Wayne Wirs: just like, you know, you can intentionally touch your finger to the table, you know, and all of a sudden now your focus is on your finger, right? Yeah, it’s just you you shift your focus and you this felt sense of self and I don’t know what I am anymore. I can’t say I’m the observer. I can’t say I’m formless awareness. I just feel like I flow in between these states. It’s a constant. It does it by itself. Sometimes Sometimes I get caught up in my mind, I get sucked down into that. And then when the problem whatever it is, my mind is trying to solve is done. I expand back out I tend to hang out in the radiance and the upper soul level. You can see I tend to hang out up there because that’s actually a very useful area to live from. emptiness. Emptiness is a very useful, beautiful, blissful but you can’t really do much. I mean, I look at Eckhart Tolle, I think he probably couldn’t survive without a caregiver, right? He’s got his girlfriend wife now, but I think could he survive without this caregiver? You know, this woman kind of arranging everything for him? Because I think he’s he’s well out into that emptiness and I love him. Don’t don’t I’m not dissing him at all. I’m just not sure it’s balanced. You know, his his perspective?

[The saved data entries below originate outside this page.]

Learned estimates of DFT results for possibly hypothetical materials (not first-principles results)

We ran ML-r²SCAN with HSE06's shift on amorphous 83.1HfO2·9.3Al2O3·7.7ZrO2 (remark: a learned potential made the glass; this method failed a lab check) and found that its predicted Tauc gap is 5.47 eV. When SrZr(SO4)3 [R3c] is calculated with ML-r2SCAN, the mean electron effective mass is 5.7 m_e. We ran ML-r2SCAN on a neutral O vacancy in Fr2Hf2O5 [C2/m] (O-rich) and found that its formation energy is 6.12 eV. When Zr4GeSb7 [Pm] is calculated with ML-r2SCAN, the shear modulus is 59 GPa. When MgCu14Si (magnesium copper silicide) [Amm2] is calculated with ML-r2SCAN, the bulk modulus is 149 GPa. When PdBi2 on Si(110) is calculated with ML-r²SCAN with HSE06 band edges (remark: this method failed a lab check), the electron barrier is 0.63 eV. When the Ag(S) defect in Ba2TiS4 (barium titanium sulfide) [Pnma] is calculated with ML-HSE06 (remark: further charges may be stable), the transition level above valence band (+1/0) is 2.29 eV. We ran ML-HSE06 on Sr8Mg3Sn21Se32 (strontium magnesium tin selenide) [Pca21] and found that its predicted band gap is 0.89 eV. When a-Ge42Te39Se19 is calculated with ML-r²SCAN+rVV10 (remark: a learned potential made the glass), the formation energy is -0.01 eV/atom. We ran ML-r2SCAN on the (401) surface of Ti12Mo6C4Se9N3 [Pnnm] and found that its work function is 4.04 eV. When the amorphous SiO2/HfO2 interface modified by an oxide layer of 50 at.% Ge and 50 at.% W on a cation basis is calculated with ML-r2SCAN (remark: a learned potential made the glass; this method failed a lab check; the HfO2 is largely crystalline), the threshold shift is -0.198 V.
Approximate values from a learned model (not simulated directly):

## amorphous Ir57Si43 oxide
ML-r2SCAN with HSE06's shift results
remark: a learned potential made the glass; this method failed a lab check
estimated Tauc gap: 4.02 eV

## amorphous Ge29As19In9Se43
ML-r2SCAN with HSE06's shift results
remark: a learned potential made the glass; this method failed a lab check
estimated Tauc gap: 0.91 eV

## glassy As54Te46 (at.%)
ML-r2SCAN with HSE06's shift results
remark: a learned potential made the glass; this method failed a lab check
estimated Tauc gap: 0.68 eV

## glassy Mg0.44Si0.33Ca0.23O0.967N0.242
ML-r2SCAN with HSE06's shift results
remark: a learned potential made the glass; this method failed a lab check
estimated Tauc gap: 4.63 eV

## glassy (ZrO2)0.73(WO3)0.27
ML-r2SCAN with HSE06's shift results
remark: a learned potential made the glass; this method failed a lab check
estimated Tauc gap: 4.20 eV

## glassy Si0.54Al0.41Y0.05O1.18N0.393
ML-r2SCAN with HSE06's shift results
remark: a learned potential made the glass; this method failed a lab check
estimated Tauc gap: 5.42 eV

## glassy (WO3)0.55(GeO2)0.45
ML-r2SCAN with HSE06's shift results
remark: a learned potential made the glass; this method failed a lab check
estimated Tauc gap: 4.28 eV

## glassy (Al2O3)0.481(TiO2)0.496(Ta2O5)0.023
ML-r2SCAN with HSE06's shift results
remark: a learned potential made the glass; this method failed a lab check
estimated Tauc gap: 4.30 eV

## amorphous Hf64Fe19Al17 oxide
ML-r2SCAN with HSE06's shift results
remark: a learned potential made the glass; this method failed a lab check
estimated Tauc gap: 4.46 eV

## glassy Si0.82Ba0.18O0.91N0.607
ML-r2SCAN with HSE06's shift results
remark: a learned potential made the glass; this method failed a lab check
estimated Tauc gap: 5.00 eV

## amorphous Al56Co38Ta6 oxide
ML-r2SCAN with HSE06's shift results
remark: a learned potential made the glass; this method failed a lab check
estimated Tauc gap: 4.24 eV

## glassy Ge25As11Te11Se53 (at.%)
ML-r2SCAN with HSE06's shift results
remark: a learned potential made the glass; this method failed a lab check
estimated Tauc gap: 1.32 eV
compound & symmetry & system & functional & remark & result \\
\hline
V$_{2}$C (110)–Ca (001) interface & - & - & ML-r2SCAN+rVV10 & this method failed a lab check & interface separation energy 2.1 J m⁻² \\
GdB$_{2}$/AlGaN$_{2}$ (0001) metal-semiconductor junction & - & - & ML-DFT (r2SCAN) & - & interfacial energy 0.0 J m⁻² \\
Ag2NiGeF8 & P2/m & at 300 K & ML-r2SCAN+U & - & phonon thermal conductivity of the isotopically pure crystal 1.2 W/(m K) \\
CuAl$_{2}$ (101)/CuAlSe$_{2}$ (101) Schottky contact & - & - & ML-r2SCAN+rVV10 with HSE06 band edges & this method failed a lab check & Schottky barrier Φ$_{n}$ 1.1 eV \\
Ge(SeO3)2 & P21/c & Ga on Ge's site & ML-hybrid DFT (HSE06) & further charges may be stable & (-1/0) CTL above the VBM 0.7 eV \\
K$_{3}$H$_{5}$P$_{4}$O$_{14}$ & C2/c & - & ML-DFT (r2SCAN) & - & effective mass of electrons 0.5 mₑ \\
Al$_{14}$Ti(110) surface & P4$_{2}$/mnm & - & ML-DFT (r2SCAN) & - & vacuum work function 4.1 eV \\
Mo4SiB2 & Cmmm & - & ML-DFT (r2SCAN) & - & ΔH$_{f}$ -0.4 eV/atom \\
In$_{0.5}$Ga$_{0.5}$As$_{0.9375}$Sb$_{0.0625}$/InAs heterostructure, coherently strained to (001)-oriented In$_{0.75}$Al$_{0.25}$As & - & - & ML-HSE06 with spin–orbit coupling & this method failed a lab check & conduction band lineup (InAs measured from In$_{0.5}$Ga$_{0.5}$As$_{0.9375}$Sb$_{0.0625}$) -0.1 eV \\
amorphous Al76Sc24 oxide & - & - & ML-r2SCAN with HSE06's shift & a learned potential made the glass; this method failed a lab check & estimated Tauc optical gap 5.9 eV \\
Al$_{x}$Ga$_{1-x}$Sb (x = 0.375)/Al$_{0.1875}$Ga$_{0.8125}$As$_{0.0625}$Sb$_{0.9375}$ heterostructure, coherently strained to (001)-oriented InAs & - & - & ML-HSE06 with spin–orbit coupling & this method failed a lab check & valence band lineup (Al$_{0.375}$Ga$_{0.625}$Sb measured from Al$_{0.1875}$Ga$_{0.8125}$As$_{0.0625}$Sb$_{0.9375}$) 0.0 eV \\
Cd$_{5}$TeS$_{4}$ & I-4 & - & ML-DFT (r2SCAN) & - & clamped-ion permittivity ε$_{∞}$ computed with the r2SCAN functional 6.0 \\
Fe$_{2}$YSi$_{2}$(110) surface & I4/mmm & - & ML-DFT (r2SCAN) & - & surface energy 1.9 J m⁻² \\
MgRh$_{3}$Sc$_{4}$ & Pm-3m & - & ML-DFT (r2SCAN) & - & plasma frequency ω$_{p}$ 4.0 eV \\
amorphous TiO$_{2}$-La$_{2}$O$_{3}$-HfO$_{2}$ (molar ratio 58.6:14.9:26.4) & - & - & ML-r2SCAN+rVV10 & a learned potential made the glass & Young modulus 112 GPa \\
Zn$_{x}$Cd$_{1-x}$Se (x = 0.6875)/Hg$_{x}$Zn$_{1-x}$Se (x = 0.375) heterostructure, coherently strained to (001)-oriented Zn$_{0.75}$Cd$_{0.25}$Se & - & - & ML-HSE06 with spin–orbit coupling & this method failed a lab check & conduction band lineup (Hg$_{0.375}$Zn$_{0.625}$Se measured from Zn$_{0.6875}$Cd$_{0.3125}$Se) -0.6 eV \\
KTaO$_{3}$/Sr$_{x}$Ca$_{1-x}$ZrO$_{3}$ (x = 0.5) heterostructure, coherently strained to (001)-oriented KTa$_{0.75}$Nb$_{0.25}$O$_{3}$ & - & - & an ML model of a dielectric-dependent hybrid with spin–orbit coupling & this method failed a lab check & conduction band lineup (Sr$_{0.5}$Ca$_{0.5}$ZrO$_{3}$ measured from KTaO$_{3}$) 2.0 eV \\
CrSe & Fm-3m & - & ML-DFT (r2SCAN) & - & bulk resistivity at room temperature 43 uOhm cm \\
amorphous Au75Zr13Hf9Si3 oxide & - & - & ML-r2SCAN+rVV10 & a learned potential made the glass & ρ 8.4 g/cc \\
TaMgLiO$_{4}$ & P4$_{1}$22 & - & ML-hybrid DFT (HSE06) & - & estimated band gap 6.2 eV \\
In0.3125Ga0.6875As/In0.6875Al0.3125P on GaAs(001) & - & - & ML-HSE06 with spin–orbit coupling & this method failed a lab check & conduction band lineup (In$_{0.6875}$Al$_{0.3125}$P measured from In$_{0.3125}$Ga$_{0.6875}$As) 0.6 eV \\
KNaAg2Te2 & C2/m & - & ML-GW (G0W0@r2SCAN) & - & estimated band gap 1.5 eV \\
C$_{8}$H$_{12}$Br$_{2}$O & Amm2 & - & ML-r2SCAN+rVV10 & - & ΔH$_{f}$ -0.2 eV/atom \\
crystalline MoTaC$_{2}$ on top of amorphous Al$_{2}$O$_{3}$ & - & - & ML-DFT (r2SCAN) & a learned potential made the glass & unrelaxed W$_{ad}$ 1.2 J m⁻² \\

Rick Archer: Yeah, I don’t know. I did hear that Kim Aang had a lot to do with his integration that, you know, he was pretty much good for sitting on park benches for quite a while. And then she helped she has helped him a lot sort of good. Yeah, integrate in the world.

Wayne Wirs: Accidental, you know, I think that’s the difference. Most people who are watching this, you know, they’re trying to find it. So they got a kind of an idea of what to expect when they separate. Here’s what happened. It was like a shock to his system. So I think it’s like, you know, it was it was too much of a shock to his system for him to easily integrate it, you know, so I think that’s why his it’s so powerful, but it’s also a little, a little, I think it’s a little naive, it’s not very practical, his his his experience of it. At least it was I don’t know, I don’t know how he is, if he is that way anymore. He this is I ran into him when he first wrote power him now I really didn’t follow up much after that.

Rick Archer: He’s probably a lot more integrated now. So Alright, so let’s reiterate these four or five qualities that you enumerated. Let’s just run through them again, and describe the experience and the significance of each one just because I think it’s important and we want to kind of leave people with the memory of that, not that we’re finished with the interview, but let’s just go through them again.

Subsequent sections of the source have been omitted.